06.03.2009 2 °C
South East Asia may be overlain with a thin veneer of modernity - many people own cellphones, satellite T.V.s and motorbikes - but underneath there is poverty and squalor of Dickensian proportions. We were well aware of the disparity between our lives and most of theirs and we know that few of them will ever be able to hop on a flight and visit our world.
As we walked the broad, clean streets of London, we wondered what our new-found Asian acquaintances would make of sidewalks that are not pot-holed minefields; of pedestrian crossings where drivers actually stop; of motorists who, (generally), obey traffic signals and are considerate to other road users. We also wondered what they might think of these fortifications around a pavement repair.
Amazingly, it's still 37 degrees here. Unfortunately, that's farhenheit and we are now accustomed to 37 degrees celsius. The sun may be shining here, but it doesn't work. However, Spring is just around the corner and London is already in bloom.
As we stroll the wide, uncluttered pavements of this historic city, we find ourselves walking through the past, present and future simultaneously. This place has been a metropolis for two-thousand years and relics of every era remain. Roman walls, Norman cathedrals and Elizabethan fortresses stand shoulder to shoulder with modern architectural wonders. Here is Admiral Lord nelson looking down on Trafalgar Square and the Canadian Embassy.
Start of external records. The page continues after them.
{"compound": "As2Ca5Ge", "space_group": "Cmcm", "method": "r2SCAN+rVV10", "net spin moment [μ_B/atom]": 0.00}
{"compound": "BCuW", "space_group": "Cmcm", "method": "PBE", "net spin moment [μ_B/atom]": 0.00}
{"compound": "(PH3I2)(PI2Cl)", "space_group": "P1", "method": "r2SCAN+D4", "net spin moment [μ_B/atom]": 0.00}
{"compound": "TaOsB", "space_group": "P-62m", "method": "PBE", "net spin moment [μ_B/atom]": 0.00}
{"compound": "Br6ClCr3Te", "space_group": "P3m1", "method": "r2SCAN+rVV10", "remark": "the magnetic order is undecided", "net spin moment [μ_B/atom]": 0.82}
{"compound": "AlLiTe4Zn2", "space_group": "I-42m", "method": "LDA", "net spin moment [μ_B/atom]": 0.00}
{"compound": "NNbO2Sr", "space_group": "Ima2", "method": "r2SCAN+rVV10", "net spin moment [μ_B/atom]": 0.00}
{"compound": "BaMgS4Sn", "space_group": "I-4", "method": "r2SCAN+rVV10", "net spin moment [μ_B/atom]": 0.00}
{"compound": "Li2Mn2OSe2", "space_group": "I4/mmm", "method": "r2SCAN+rVV10", "net spin moment [μ_B/atom]": 0.00}
{"compound": "RbCuCrS3", "space_group": "Cmcm", "method": "r²SCAN", "net spin moment [μ_B/atom]": 0.35}
{"compound": "CdN2Sr2", "space_group": "I4/mmm", "method": "r²SCAN", "net spin moment [μ_B/atom]": 0.00}
{"compound": "Bi3IrU5", "space_group": "P6_3/mcm", "method": "PBE", "net spin moment [μ_B/atom]": 1.65}
{"compound": "alpha-SnS", "space_group": "Pnma", "method": "r2SCAN+rVV10", "net spin moment [μ_B/atom]": 0.00}
{"compound": "F4FeH4N", "space_group": "I-4c2", "method": "r2SCAN+rVV10", "net spin moment [μ_B/atom]": 0.00}
{"compound": "PbThF6", "space_group": "P321", "method": "r²SCAN", "net spin moment [μ_B/atom]": 0.00}
{"compound": "B4Hf4SSn", "space_group": "P-6m2", "method": "PBE", "net spin moment [μ_B/atom]": 0.00}
{"compound": "Cs2Mo3O12Zr", "space_group": "R32", "method": "r²SCAN", "net spin moment [μ_B/atom]": 0.00}
{"compound": "K2Li14Zr3O14", "space_group": "Immm", "method": "r²SCAN", "net spin moment [μ_B/atom]": 0.00}
{"compound": "Ca2LuO6Ru", "space_group": "P4_2/n", "method": "r²SCAN", "net spin moment [μ_B/atom]": 0.00}
{"compound": "FeFrO6Sn2", "space_group": "Cm", "method": "r2SCAN+U", "net spin moment [μ_B/atom]": 0.00}
{"compound": "K5CuSb2", "space_group": "R-3m", "method": "HSEsol", "net spin moment [μ_B/atom]": 0.00}
{"compound": "NiVO(PO4)", "space_group": "C2/c", "method": "r2SCAN+U", "net spin moment [μ_B/atom]": 0.50}
{"compound": "AlCdInTe4", "space_group": "I-4", "method": "r²SCAN", "net spin moment [μ_B/atom]": 0.00}
{"compound": "CdF4V", "space_group": "I4_1md", "method": "r²SCAN", "remark": "the magnetic order is undecided", "net spin moment [μ_B/atom]": 0.50}
{"compound": "AsBa3I3 perovskite", "method": "r²SCAN", "net spin moment [μ_B/atom]": 0.00}
{"compound": "K3SbSe4", "space_group": "R3c", "method": "PBE", "net spin moment [μ_B/atom]": 0.00}
{"compound": "AcBe2SeBr5", "space_group": "P-421m", "method": "r2SCAN+rVV10", "net spin moment [μ_B/atom]": 0.00}
{"compound": "GaPt3Zr5", "space_group": "P6_3/mcm", "method": "r²SCAN", "net spin moment [μ_B/atom]": 0.00}
{"compound": "coloradoite (HgTe)", "method": "r²SCAN", "net spin moment [μ_B/atom]": 0.00}
{"compound": "Be3FeNi3Si", "space_group": "R3", "method": "PBEsol", "net spin moment [μ_B/atom]": 0.00}
{"compound": "AlLuPd", "space_group": "Pnma", "method": "r²SCAN", "net spin moment [μ_B/atom]": 0.00}
{"compound": "AgBa2O5Ru", "space_group": "P4/mmm", "method": "r²SCAN", "net spin moment [μ_B/atom]": 0.00}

As for the future - if you are desperate for a pee in London, just text a certain number. Your cellphone will be pinpointed by GPS satellite and you will be directed to the nearest public loo. What a relief it will be when this is introduced on Gabriola.
Now we are leaving this futuristic city for the medieval town of Devizes in the West of England. We hope the internet has reached this forgotten corner, but we may have to rely on the pony express. So it may be a few days before the next instalment.